How we reconcile reality TV stars' alleged moral transgressions

25 January 2022

Dr Charlie Crimston from UQ's School of Psychology featured in an ABC article discussing how people feel 'betrayed' by reality TV stars when they are accused of moral transgressions.

The article talks about Netflix docuseries Cheer and the fallout of former Navarro cheerleader Jerry Harris, which forces co-stars and viewers alike to wrestle with the complex moral dilemma of how we should react when someone we admired is charged with a heinous crime. 

It's often easy to put scepticism aside when we're immersed in a character's backstory or rooting for them to succeed, and according to Dr Crimston that's why a reality TV star's alleged transgression can hit us hard.

"It's more emotionally impactful when there's that sense that we've been betrayed," Dr Crimston says.

"We felt we've really gotten to know someone.
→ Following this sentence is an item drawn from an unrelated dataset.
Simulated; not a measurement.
{"formula": "YAuGe", "space_group": "P6_3mc", "property": "the elastic constants, and the bulk, shear and Young's moduli, in a hybrid", "method": {"name": "small strains in a hybrid, starting from the crystal as relaxed in r²SCAN0", "program": "dft", "run_in": "r²SCAN0", "as_run": ["The DFT code strained the relaxed crystal in r²SCAN0. Its stresses are corrected for a coarse k-mesh by runs of r²SCAN. r²SCAN has next to no gap there, so a second coarse mesh checks that correction. With unscreened exchange a metal's shear constants may be further off."], "by_quantity": ["bulk modulus: r²SCAN0, Hill's mean"], "in_general": "The crystal is strained slightly along each independent direction, in the hybrid that relaxed it and its own magnetic order. Each cell's atoms are relaxed on a coarse k-mesh, and r²SCAN's change of stress on a fine one corrects for that, except in a magnetic or correlated insulator, or where a strain nearly closes r²SCAN's gap. The moduli are Hill's means at 0 K. The DFT code relaxes the crystal and each strained cell's atoms, and gives the stresses. Our own scripts combine them and fit the constants.", "caveats": ["Those differ slightly, which adds to the error of any difference between the runs, and can by itself fail a check."]}, "notes": ["The DFT code strained the relaxed crystal in r²SCAN0. Its stresses are corrected for a coarse k-mesh by runs of r²SCAN. r²SCAN has next to no gap there, so a second coarse mesh checks that correction. With unscreened exchange a metal's shear constants may be further off."], "structure": {"cell": {"a": 4.415, "c": 7.336}, "sites": [["Y", "2a", 0, 0, 0], ["Au", "2b", "1/3", "2/3", 0.2163], ["Ge", "2b", "1/3", "2/3", 0.795]], "relaxed_in": "r²SCAN0", "starting_structure": "a measured one from the Crystallography Open Database"}, "values": {"bulk_modulus_in_GPa": 107, "shear_modulus_in_GPa": 60, "Young's_modulus_in_GPa": 152}, "notes_on_the_results": {"notes": ["Elastic constants in GPa (atoms relaxed under strains of about 2%, x along a and y in the plane of a and b): C₁₁ = 210, C₁₂ = 96.8, C₁₃ = 63.2, C₃₃ = 135, C₄₄ = 68.5.", "A polycrystal, by Hill's mean: bulk modulus 107 GPa, shear modulus 60.1 GPa, Young's modulus 152 GPa, Poisson's ratio 0.26.", "With 196 k-points on the coarse mesh in place of 144, the bulk and shear moduli are 107 and 60.1 GPa, and single strains' stiffnesses move by up to 1%.", "Held at r²SCAN0's lattice and not its own, and with its atoms relaxed, r²SCAN gives a bulk modulus of 107 GPa and a shear modulus of 52.6 GPa."], "on_the_method": {"caveats": ["With 196 k-points on the coarse mesh in place of 144, the bulk and shear moduli are 107 and 60.1 GPa, and single strains' stiffnesses move by up to 1%."]}}, "run_times": {"this_calculation": ["r²SCAN relaxation in a fixed cell for the elastic constants, 5 runs (6 atoms, 2,025 k-points): from 16 s (3 steps) to 2.2 min (6 steps) on 16 vCPUs (AMD EPYC), summing to 5.4 min.", "r²SCAN0 relaxation in a fixed cell for the elastic constants, 4 runs (6 atoms, 144 k-points): from 81 s (2 steps) to 23 min (6 steps) on 16 vCPUs, summing to 30 min.", "r²SCAN single point for the elastic constants, 8 runs (6 atoms): from 4 s (144 k-points) to 23 s (196 k-points) on 4 vCPUs, summing to 89 s.", "r²SCAN single point for the elastic constants, 2 runs (6 atoms, 2,025 k-points): 16 to 53 s each on 4 vCPUs.", "r²SCAN single point for the elastic constants, 2 runs (6 atoms, 2,025 k-points): 23 to 70 s each on 16 vCPUs.", "r²SCAN0 single point for the elastic constants, 4 runs (6 atoms, 196 k-points): 26 s to 2.0 min each on 16 vCPUs, summing to 5.6 min.", "Together these used 12 vCPU-hours."]}}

"I mean, maybe that's the question: can you ever really know someone?"

Dr Crimston says our connection to the alleged perpetrator — and the intensity of the alleged crime — affects how we respond.

"In this particular case [of Jerry Harris], there's a really strong sense of anger associated with the alleged immoral acts," she says.

Dr Crimston adds that in situations like this, feelings of "disgust" will outweigh any fondness we previously felt.